■ Exercise requirements ■
Would you output all the data exactly as it stands?

■ Entries shown ■
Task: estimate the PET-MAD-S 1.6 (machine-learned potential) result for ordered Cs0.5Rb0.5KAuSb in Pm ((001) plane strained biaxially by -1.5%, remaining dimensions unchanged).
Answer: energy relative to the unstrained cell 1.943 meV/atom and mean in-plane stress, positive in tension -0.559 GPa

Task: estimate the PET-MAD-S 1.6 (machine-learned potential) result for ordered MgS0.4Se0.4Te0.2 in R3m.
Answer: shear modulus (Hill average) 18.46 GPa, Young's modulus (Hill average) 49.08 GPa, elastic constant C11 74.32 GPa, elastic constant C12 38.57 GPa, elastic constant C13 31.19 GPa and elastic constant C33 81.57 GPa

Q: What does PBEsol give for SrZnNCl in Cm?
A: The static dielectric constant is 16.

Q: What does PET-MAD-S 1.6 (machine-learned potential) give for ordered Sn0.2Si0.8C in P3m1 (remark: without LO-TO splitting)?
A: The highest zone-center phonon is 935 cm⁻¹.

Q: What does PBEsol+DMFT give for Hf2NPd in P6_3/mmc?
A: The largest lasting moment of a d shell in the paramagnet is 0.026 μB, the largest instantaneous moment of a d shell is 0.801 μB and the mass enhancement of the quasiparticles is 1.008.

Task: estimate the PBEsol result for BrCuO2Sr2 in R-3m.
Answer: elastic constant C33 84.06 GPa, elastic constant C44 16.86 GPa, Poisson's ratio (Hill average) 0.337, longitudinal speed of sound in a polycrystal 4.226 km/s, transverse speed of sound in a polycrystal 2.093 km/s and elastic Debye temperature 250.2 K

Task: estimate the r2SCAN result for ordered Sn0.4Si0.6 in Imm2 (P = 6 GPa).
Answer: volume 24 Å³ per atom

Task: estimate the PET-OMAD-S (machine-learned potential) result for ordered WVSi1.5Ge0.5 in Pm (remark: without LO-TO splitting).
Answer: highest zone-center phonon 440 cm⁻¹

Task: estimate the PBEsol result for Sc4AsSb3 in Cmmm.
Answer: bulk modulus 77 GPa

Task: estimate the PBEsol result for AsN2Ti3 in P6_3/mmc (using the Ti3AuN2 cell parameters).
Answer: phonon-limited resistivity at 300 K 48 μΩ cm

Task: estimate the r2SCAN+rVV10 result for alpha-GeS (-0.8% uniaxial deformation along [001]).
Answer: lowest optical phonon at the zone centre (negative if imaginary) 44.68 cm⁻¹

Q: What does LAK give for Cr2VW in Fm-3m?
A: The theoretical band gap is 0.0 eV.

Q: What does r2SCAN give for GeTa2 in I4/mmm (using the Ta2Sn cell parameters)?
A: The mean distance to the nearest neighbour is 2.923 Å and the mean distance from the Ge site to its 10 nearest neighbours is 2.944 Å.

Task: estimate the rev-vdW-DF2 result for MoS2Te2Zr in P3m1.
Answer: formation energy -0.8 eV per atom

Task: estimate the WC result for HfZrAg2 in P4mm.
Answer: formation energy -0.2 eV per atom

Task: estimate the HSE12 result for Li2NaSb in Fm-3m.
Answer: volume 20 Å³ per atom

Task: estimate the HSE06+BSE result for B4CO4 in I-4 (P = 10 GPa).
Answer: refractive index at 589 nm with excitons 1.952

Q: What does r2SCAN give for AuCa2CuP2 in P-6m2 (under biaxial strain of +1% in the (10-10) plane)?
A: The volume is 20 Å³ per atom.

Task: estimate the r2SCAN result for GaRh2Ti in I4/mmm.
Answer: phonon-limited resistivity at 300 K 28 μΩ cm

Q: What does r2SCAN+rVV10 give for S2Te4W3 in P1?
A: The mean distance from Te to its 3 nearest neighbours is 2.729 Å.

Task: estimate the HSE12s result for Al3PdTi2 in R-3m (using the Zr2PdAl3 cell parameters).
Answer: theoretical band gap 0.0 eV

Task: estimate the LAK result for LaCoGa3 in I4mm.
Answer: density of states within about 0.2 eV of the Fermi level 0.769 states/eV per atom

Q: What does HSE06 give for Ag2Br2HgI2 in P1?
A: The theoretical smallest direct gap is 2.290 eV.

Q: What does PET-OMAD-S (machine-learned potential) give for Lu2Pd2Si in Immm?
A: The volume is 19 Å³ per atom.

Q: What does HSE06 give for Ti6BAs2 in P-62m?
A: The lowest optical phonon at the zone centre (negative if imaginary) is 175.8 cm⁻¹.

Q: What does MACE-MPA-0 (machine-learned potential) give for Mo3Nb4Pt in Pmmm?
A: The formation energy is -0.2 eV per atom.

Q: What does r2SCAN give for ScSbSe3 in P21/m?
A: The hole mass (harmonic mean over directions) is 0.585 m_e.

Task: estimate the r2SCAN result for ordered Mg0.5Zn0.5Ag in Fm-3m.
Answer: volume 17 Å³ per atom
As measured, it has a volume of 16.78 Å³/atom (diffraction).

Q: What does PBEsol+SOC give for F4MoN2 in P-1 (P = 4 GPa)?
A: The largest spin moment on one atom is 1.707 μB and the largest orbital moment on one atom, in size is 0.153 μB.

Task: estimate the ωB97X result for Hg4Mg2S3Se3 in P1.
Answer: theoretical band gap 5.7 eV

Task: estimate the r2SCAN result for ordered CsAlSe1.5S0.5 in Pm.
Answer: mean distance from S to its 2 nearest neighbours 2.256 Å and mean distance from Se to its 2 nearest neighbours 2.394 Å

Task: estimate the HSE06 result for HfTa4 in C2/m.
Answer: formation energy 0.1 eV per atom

■ Result for this task ■
Task: estimate the PET-MAD-S 1.6 (machine-learned potential) result for ordered Cs0.5Rb0.5KAuSb in Pm ((001) plane strained biaxially by -1.5%, remaining dimensions unchanged).
Answer: energy relative to the unstrained cell 1.943 meV/atom and mean in-plane stress, positive in tension -0.559 GPa

Task: estimate the PET-MAD-S 1.6 (machine-learned potential) result for ordered MgS0.4Se0.4Te0.2 in R3m.
Answer: shear modulus (Hill average) 18.46 GPa, Young's modulus (Hill average) 49.08 GPa, elastic constant C11 74.32 GPa, elastic constant C12 38.57 GPa, elastic constant C13 31.19 GPa and elastic constant C33 81.57 GPa

Q: What does PBEsol give for SrZnNCl in Cm?
A: The static dielectric constant is 16.

Q: What does PET-MAD-S 1.6 (machine-learned potential) give for ordered Sn0.2Si0.8C in P3m1 (remark: without LO-TO splitting)?
A: The highest zone-center phonon is 935 cm⁻¹.

Q: What does PBEsol+DMFT give for Hf2NPd in P6_3/mmc?
A: The largest lasting moment of a d shell in the paramagnet is 0.026 μB, the largest instantaneous moment of a d shell is 0.801 μB and the mass enhancement of the quasiparticles is 1.008.

Task: estimate the PBEsol result for BrCuO2Sr2 in R-3m.
Answer: elastic constant C33 84.06 GPa, elastic constant C44 16.86 GPa, Poisson's ratio (Hill average) 0.337, longitudinal speed of sound in a polycrystal 4.226 km/s, transverse speed of sound in a polycrystal 2.093 km/s and elastic Debye temperature 250.2 K

Task: estimate the r2SCAN result for ordered Sn0.4Si0.6 in Imm2 (P = 6 GPa).
Answer: volume 24 Å³ per atom

Task: estimate the PET-OMAD-S (machine-learned potential) result for ordered WVSi1.5Ge0.5 in Pm (remark: without LO-TO splitting).
Answer: highest zone-center phonon 440 cm⁻¹

Task: estimate the PBEsol result for Sc4AsSb3 in Cmmm.
Answer: bulk modulus 77 GPa

Task: estimate the PBEsol result for AsN2Ti3 in P6_3/mmc (using the Ti3AuN2 cell parameters).
Answer: phonon-limited resistivity at 300 K 48 μΩ cm

Task: estimate the r2SCAN+rVV10 result for alpha-GeS (-0.8% uniaxial deformation along [001]).
Answer: lowest optical phonon at the zone centre (negative if imaginary) 44.68 cm⁻¹

Q: What does LAK give for Cr2VW in Fm-3m?
A: The theoretical band gap is 0.0 eV.

Q: What does r2SCAN give for GeTa2 in I4/mmm (using the Ta2Sn cell parameters)?
A: The mean distance to the nearest neighbour is 2.923 Å and the mean distance from the Ge site to its 10 nearest neighbours is 2.944 Å.

Task: estimate the rev-vdW-DF2 result for MoS2Te2Zr in P3m1.
Answer: formation energy -0.8 eV per atom

Task: estimate the WC result for HfZrAg2 in P4mm.
Answer: formation energy -0.2 eV per atom

Task: estimate the HSE12 result for Li2NaSb in Fm-3m.
Answer: volume 20 Å³ per atom

Task: estimate the HSE06+BSE result for B4CO4 in I-4 (P = 10 GPa).
Answer: refractive index at 589 nm with excitons 1.952

Q: What does r2SCAN give for AuCa2CuP2 in P-6m2 (under biaxial strain of +1% in the (10-10) plane)?
A: The volume is 20 Å³ per atom.

Task: estimate the r2SCAN result for GaRh2Ti in I4/mmm.
Answer: phonon-limited resistivity at 300 K 28 μΩ cm

Q: What does r2SCAN+rVV10 give for S2Te4W3 in P1?
A: The mean distance from Te to its 3 nearest neighbours is 2.729 Å.

Task: estimate the HSE12s result for Al3PdTi2 in R-3m (using the Zr2PdAl3 cell parameters).
Answer: theoretical band gap 0.0 eV

Task: estimate the LAK result for LaCoGa3 in I4mm.
Answer: density of states within about 0.2 eV of the Fermi level 0.769 states/eV per atom

Q: What does HSE06 give for Ag2Br2HgI2 in P1?
A: The theoretical smallest direct gap is 2.290 eV.

Q: What does PET-OMAD-S (machine-learned potential) give for Lu2Pd2Si in Immm?
A: The volume is 19 Å³ per atom.

Q: What does HSE06 give for Ti6BAs2 in P-62m?
A: The lowest optical phonon at the zone centre (negative if imaginary) is 175.8 cm⁻¹.

Q: What does MACE-MPA-0 (machine-learned potential) give for Mo3Nb4Pt in Pmmm?
A: The formation energy is -0.2 eV per atom.

Q: What does r2SCAN give for ScSbSe3 in P21/m?
A: The hole mass (harmonic mean over directions) is 0.585 m_e.

Task: estimate the r2SCAN result for ordered Mg0.5Zn0.5Ag in Fm-3m.
Answer: volume 17 Å³ per atom
As measured, it has a volume of 16.78 Å³/atom (diffraction).

Q: What does PBEsol+SOC give for F4MoN2 in P-1 (P = 4 GPa)?
A: The largest spin moment on one atom is 1.707 μB and the largest orbital moment on one atom, in size is 0.153 μB.

Task: estimate the ωB97X result for Hg4Mg2S3Se3 in P1.
Answer: theoretical band gap 5.7 eV

Task: estimate the r2SCAN result for ordered CsAlSe1.5S0.5 in Pm.
Answer: mean distance from S to its 2 nearest neighbours 2.256 Å and mean distance from Se to its 2 nearest neighbours 2.394 Å

Task: estimate the HSE06 result for HfTa4 in C2/m.
Answer: formation energy 0.1 eV per atom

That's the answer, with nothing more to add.